Game 4 fell on Halloween. That morning, the Rangers hosted a trick-or-treat event in their team hotel for players’ kids (and some players …) who dressed up. Jankowski took his four kids, dressed as superheroes and cartoon characters. It was a good distraction from wondering if he was about to play the biggest game of his life.

“You don’t want to sit in your room and think about it all day.

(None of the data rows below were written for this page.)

DFT results

- HfRhAu2 (P4/mmm): BEEF-vdW electronic density of states near the Fermi level (within about 0.2 eV) 0.944 states/eV per atom, ⟨v_F⟩ 2.424 10⁵ m/s, shear modulus (VRH average) 42.11 GPa, isotropic Young's modulus in the Voigt–Reuss–Hill (VRH) scheme 116.2 GPa, C11 211.9 GPa, C12 132.3 GPa
- Zr2Ti3Ir (R-3m): GGA-PBEsol electronic density of states near the Fermi level (within about 0.2 eV) 1.088 states/eV per atom, shear modulus (VRH average) 57.57 GPa, isotropic Young's modulus in the Voigt–Reuss–Hill (VRH) scheme 152.8 GPa, C11 218.2 GPa, C12 90.45 GPa, C13 114.7 GPa
- Ir2CuZn (P4mm): DFT-LDA electronic density of states near the Fermi level (within about 0.2 eV) 0.751 states/eV per atom, ⟨v_F⟩ 3.655 10⁵ m/s
- Nb2Ru3Co (R-3m): r²SCAN electronic density of states near the Fermi level (within about 0.2 eV) 1.178 states/eV per atom, shear modulus (VRH average) 103.1 GPa, isotropic Young's modulus in the Voigt–Reuss–Hill (VRH) scheme 274.4 GPa, C11 416.8 GPa, C12 231.0 GPa, C13 171.9 GPa
- Zn3Sc2Os (P4/mmm): vdW-DF3-opt1 (remark: doubtful) electronic density of states near the Fermi level (within about 0.2 eV) 0.364 states/eV per atom
- ZnAg (P4/nmm): r²SCAN electronic density of states near the Fermi level (within about 0.2 eV) 0.244 states/eV per atom, polarization-averaged intraband plasma energy 9.071 eV, in-plane Drude plasma frequency 9.103 eV, unscreened plasma frequency along c 9.006 eV, directionally averaged resistivity–mean free path product 8.703 10⁻¹⁶ Ω m², basal-plane ρλ 8.575 10⁻¹⁶ Ω m²
- PtPb2 (Fm-3m): WC electronic density of states near the Fermi level (within about 0.2 eV) 0.509 states/eV per atom, ⟨v_F⟩ 8.654 10⁵ m/s
- CaYSi2 (Amm2): WC electronic density of states near the Fermi level (within about 0.2 eV) 0.569 states/eV per atom, ⟨v_F⟩ 3.413 10⁵ m/s
- Heusler MnPd2Ge (Fm-3m): optPBE-vdW electronic density of states near the Fermi level (within about 0.2 eV) 0.555 states/eV per atom, ⟨v_F⟩ 5.275 10⁵ m/s, spin polarization P close to the Fermi level -3.79 %, maximum local spin moment 3.850 μ_B
- Sr2Ni2Ru2Si3Ge (C2), biaxial ε_∥ = +1.5%, (001) plane: r2SCAN-L electronic density of states near the Fermi level (within about 0.2 eV) 0.397 states/eV per atom, E_strain 4.002 meV/atom, mean in-plane stress σ_∥ (positive = tensile) 2.424 GPa
- Ta8Pd (I4/mmm): GGA-PBEsol electronic density of states near the Fermi level (within about 0.2 eV) 0.749 states/eV per atom, shear modulus (VRH average) 76.57 GPa, isotropic Young's modulus in the Voigt–Reuss–Hill (VRH) scheme 205.0 GPa, C11 301.4 GPa, C12 173.8 GPa, C13 167.0 GPa
- PdPtH6 (R-3), biaxial ε_∥ = -0.8%, (10-10) plane: HSE electronic density of states near the Fermi level (within about 0.2 eV) 0.107 states/eV per atom, E_strain 0.264 meV/atom, mean in-plane stress σ_∥ (positive = tensile) -0.622 GPa
- Ga2AlPSb2 (P3m1), +0.75% [1-100] uniaxial strain: r2SCAN+SOC electronic density of states near the Fermi level (within about 0.2 eV) 0.025 states/eV per atom
- SrAu2 (Fd-3m): MS-PBEl electronic density of states near the Fermi level (within about 0.2 eV) 0.633 states/eV per atom
- GaB4As3Sb2 (R3m): rVV10 electronic density of states near the Fermi level (within about 0.2 eV) 0.193 states/eV per atom
- Zr4SnC2Sb (P-6m2): GGA-PBEsol electronic density of states near the Fermi level (within about 0.2 eV) 0.483 states/eV per atom, shear modulus (VRH average) 71.80 GPa, isotropic Young's modulus in the Voigt–Reuss–Hill (VRH) scheme 184.2 GPa, C11 205.1 GPa, C12 99.89 GPa, C13 105.0 GPa
- Ba2AgCu (R3m), biaxial ε_∥ = -3%, (11-20) plane: BEEF-vdW electronic density of states near the Fermi level (within about 0.2 eV) 0.738 states/eV per atom, ⟨v_F⟩ 3.467 10⁵ m/s, E_strain 6.949 meV/atom, mean in-plane stress σ_∥ (positive = tensile) -0.912 GPa
- Mg6ZnAl (Pm-3): r²SCAN (remark: doubtful) electronic density of states near the Fermi level (within about 0.2 eV) 0.301 states/eV per atom
- Al4NP2Sb (P-4m2), +1.6% biaxial strain in the (110) plane: SOGGA electronic density of states near the Fermi level (within about 0.2 eV) 0.054 states/eV per atom, E_strain 4.132 meV/atom, mean in-plane stress σ_∥ (positive = tensile) 2.164 GPa
- ZrTiSi (I4/mmm), +2.4% biaxial strain parallel to (001), zero out-of-plane strain: v2-sregTM electronic density of states near the Fermi level (within about 0.2 eV) 1.071 states/eV per atom
- HfMoSi (Ima2): HSE electronic density of states near the Fermi level (within about 0.2 eV) 0.384 states/eV per atom
- NbNiSn (P63/mmc): r2SCAN-L electronic density of states near the Fermi level (within about 0.2 eV) 0.821 states/eV per atom
- Sc2Se (I4/mmm), in the Sc2Te lattice: DFT-LDA electronic density of states near the Fermi level (within about 0.2 eV) 0.922 states/eV per atom
- NiB (Cmcm), -3% [010] uniaxial strain: r²SCAN electronic density of states near the Fermi level (within about 0.2 eV) 0.282 states/eV per atom, ⟨v_F⟩ 4.623 10⁵ m/s, E_strain 9.502 meV/atom, σ_uniaxial (tensile > 0) -13.29 GPa
- SrPt2 (Fd-3m): GGA-PBEsol electronic density of states near the Fermi level (within about 0.2 eV) 0.694 states/eV per atom, shear modulus (VRH average) 59.38 GPa, isotropic Young's modulus in the Voigt–Reuss–Hill (VRH) scheme 155.6 GPa, C11 200.0 GPa, C12 105.2 GPa, C44 69.06 GPa
- Si3C (Imm2), in the Ge3C lattice: DFT-LDA electronic density of states near the Fermi level (within about 0.2 eV) 0.103 states/eV per atom
- TiC (P-6m2): HSE electronic density of states near the Fermi level (within about 0.2 eV) 0.111 states/eV per atom
- YZnSn2 (P4/nmm), +1% biaxial strain in the (001) plane: HSE electronic density of states near the Fermi level (within about 0.2 eV) 0.353 states/eV per atom, E_strain 1.307 meV/atom, mean in-plane stress σ_∥ (positive = tensile) 1.222 GPa
- TiV2Ru (F-43m): mBEEF electronic density of states near the Fermi level (within about 0.2 eV) 1.154 states/eV per atom, ⟨v_F⟩ 3.795 10⁵ m/s
- TaRe2MoP4 (P3m1): r²SCAN electronic density of states near the Fermi level (within about 0.2 eV) 0.509 states/eV per atom
- WC-type MoP, sheared by +0.75% between the [11-20] and [1-100] axes: GGA-PBEsol electronic density of states near the Fermi level (within about 0.2 eV) 0.388 states/eV per atom, ⟨v_F⟩ 6.249 10⁵ m/s, polarization-averaged intraband plasma energy 5.550 eV, directionally averaged resistivity–mean free path product 11.00 10⁻¹⁶ Ω m², E_strain 0.292 meV/atom, shear stress 0.871 GPa
- TiTa4 (R-3m), -3.6% biaxial strain in the (0001) plane: DFT-LDA electronic density of states near the Fermi level (within about 0.2 eV) 1.559 states/eV per atom, E_strain 37.79 meV/atom, mean in-plane stress σ_∥ (positive = tensile) -9.751 GPa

| formula | symmetry | system | functional | remark | result | measured |
|---|---|---|---|---|---|---|
| tetragonal dinickel boride (Ni₂B) | I4/mcm, No. 140 | (110)-plane biaxial strain: +2% | LDA | - | density of states N(E) averaged over approximately EF ± 0.2 eV 0.622 states/eV per atom; strain-induced change in total energy 10.18 meV per atom; average of the two in-plane principal stresses (tension taken as positive) 9.580 GPa | - |
| NbMo2 | P-3m1 | +1.2% biaxial strain in the (0001) plane | r²SCAN | doubtful | avg. Fermi velocity vF 7.553 10⁵ m/s; strain-induced change in total energy 4.609 meV per atom | - |
| tetragonal ordered Ba₀.₅Sr₀.₅HfO₃ | P4/mmm, No. 123 | -2% [010] uniaxial strain | r²SCAN | - | average electron effective mass 0.48 m₀ | - |
| monoclinic LaAsSe₃ | P2₁/m, No. 11 | - | GGA-PBE | - | average electron effective mass 0.42 m₀ | - |
| InAl3O6 | Cm | -0.5% biaxial strain in the (001) plane | mBJ | - | computed direct band gap 5.130 eV | - |
| perovskite sodium magnesium fluoride | Pnma, No. 62 | biaxially strained by +2.25% in the (001) plane, cell otherwise fixed | GGA-PBEsol | - | lowest optical phonon frequency at Γ (imaginary shown as negative) 80.22 1/cm; average high-frequency dielectric constant 1.977; directionally averaged long-wavelength refractive index 1.406 | unstrained NaMgF3 (neighborite, Pnma): refractive index 1.364 (at 589 nm, mean, nearly isotropic) |
| MoZrTiS6 | - | sheet | LDA | - | computed band gap Eg 0.00 eV | - |
| trigonal TaSiC₂ | P3m1, No. 156 | (0001)-plane biaxial strain: +1.5% | AM05 | - | strain-induced change in total energy 6.731 meV per atom; average of the two in-plane principal stresses (tension taken as positive) 5.939 GPa | - |
| cubic hafnium monoboride | - | - | GGA-PBEsol | - | density of states N(E) averaged over approximately EF ± 0.2 eV 0.538 states/eV per atom; avg. Fermi velocity vF 6.875 10⁵ m/s | - |
| rhombohedral yttrium indium oxide (YInO₃) | R32, No. 155 | cell parameters taken from YScO₃ | GGA-PBEsol | without LO-TO splitting | top zone-centre optical mode 622 1/cm | unstrained YInO3 (P63cm): highest zone-centre phonon 611 cm⁻¹ (powder, 295 K, Raman) |
| orthorhombic sodium metasilicate (Na₂SiO₃) | Cmc2₁, No. 36 | biaxially strained by +2% in the (010) plane, cell otherwise fixed | GGA-PBEsol | - | strain-induced change in total energy 4.113 meV per atom; average of the two in-plane principal stresses (tension taken as positive) 2.756 GPa | - |
| Sn2Ge3SiN8 | Cm | - | GGA-PBEsol | doubtful | average high-frequency dielectric constant 7.311 | - |
| orthorhombic HfVSe₄ | Cmmm, No. 65 | +3% [100] uniaxial strain | GGA-PBEsol | - | magnetic moment 0.16 Bohr magnetons per atom | - |
| WV5N6 | C2/m | - | MACE-MPA-0 (machine-learned potential) | - | atomic volume 9.1 Å³/atom | - |
| Ti3AlN | Pm-3m | at 6 GPa | PET-MAD-S 1.6 (machine-learned potential) | - | lowest optical phonon frequency at Γ (imaginary shown as negative) 235.7 1/cm | - |
| trigonal ordered MnTe₀.₅Se₀.₅ | P3m1, No. 156 | - | MACE-MPA-0 (machine-learned potential) | - | formation energy -0.26 eV per atom | - |
| hexagonal InAlGe | P6₃/mmc, No. 194 | - | GGA-PBE | doubtful: it relaxed to a cell whose proportions differ from the given one's by over 8% | formation energy 0.16 eV per atom | - |
| monoclinic ordered MoS₀.₇₅SeTe₀.₂₅ | Cm, No. 8 | -1.6% [010] uniaxial strain | r²SCAN+D3(BJ) | - | atomic volume 19.9 Å³/atom | - |
| monoclinic MnCoFe₂ | C2/m, No. 12 | +1.12% shear, axes [100] and [010] | MEAM (force field) | - | strain-induced change in total energy 0.514 meV per atom; τ_shear 1.107 GPa | - |
| monoclinic Sn₃S₂Se | C2/c, No. 15 | - | GGA-PBE | - | atomic volume 25.8 Å³/atom | - |
| tellurium monoiodide (TeI) | - | free-standing 2D crystal, ε_biax = -1.5% in plane | GGA-PBEsol | - | hole eff. mass (directional harmonic avg.) 1.112 m₀; mean in-plane stress (σxx + σyy)/2 (negative in compression) -0.405 N/m | - |
| EuBi2O4Br | P4/mmm | +2.4% biaxial strain in the (001) plane, other dimensions held | GGA-PBE | - | magnetic moment 0.75 Bohr magnetons per atom | - |
| hexagonal Zn₂Al₂O₅ | P6₃/mmc, No. 194 | under 4 GPa | GGA-PBEsol | - | atomic volume 10.0 Å³/atom | - |
| orthorhombic ordered CsSnCl₁.₅Br₁.₅ | Pmm2, No. 25 | - | r²SCAN | - | cell parameter a 5.703 Å; b-axis length 8.144 Å; lattice parameter c 8.116 Å; ρ 3.741 g/cm^3; mean distance to the closest neighbouring atom 2.955 Å; d_min(Br–first shell) 2.787 Å | - |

The more you think about it, the more you just start to get anxious about it,” he said. “It was cool to be like, ‘Hey, you know, this is a World Series, but we’re human.’”

Around 2 p.m., Jankowski found out officially that he was starting, batting ninth and playing right field.

“You see your name in that lineup in a World Series, and it gets a little emotional,” he said. “You get a little bit of nerves.”

But when he stepped to the plate for his first at-bat, they didn’t show. It was the second inning, and Miguel Castro was on the mound. In lieu of a traditional starter, the Arizona Diamondbacks planned to cover all nine innings of Game 4 with relievers, and already they were on their second pitcher. Josh Jung had scored on a wild pitch after doubling to give the Rangers an early lead. Leody Taveras had walked, putting one on with two outs for Jankowski.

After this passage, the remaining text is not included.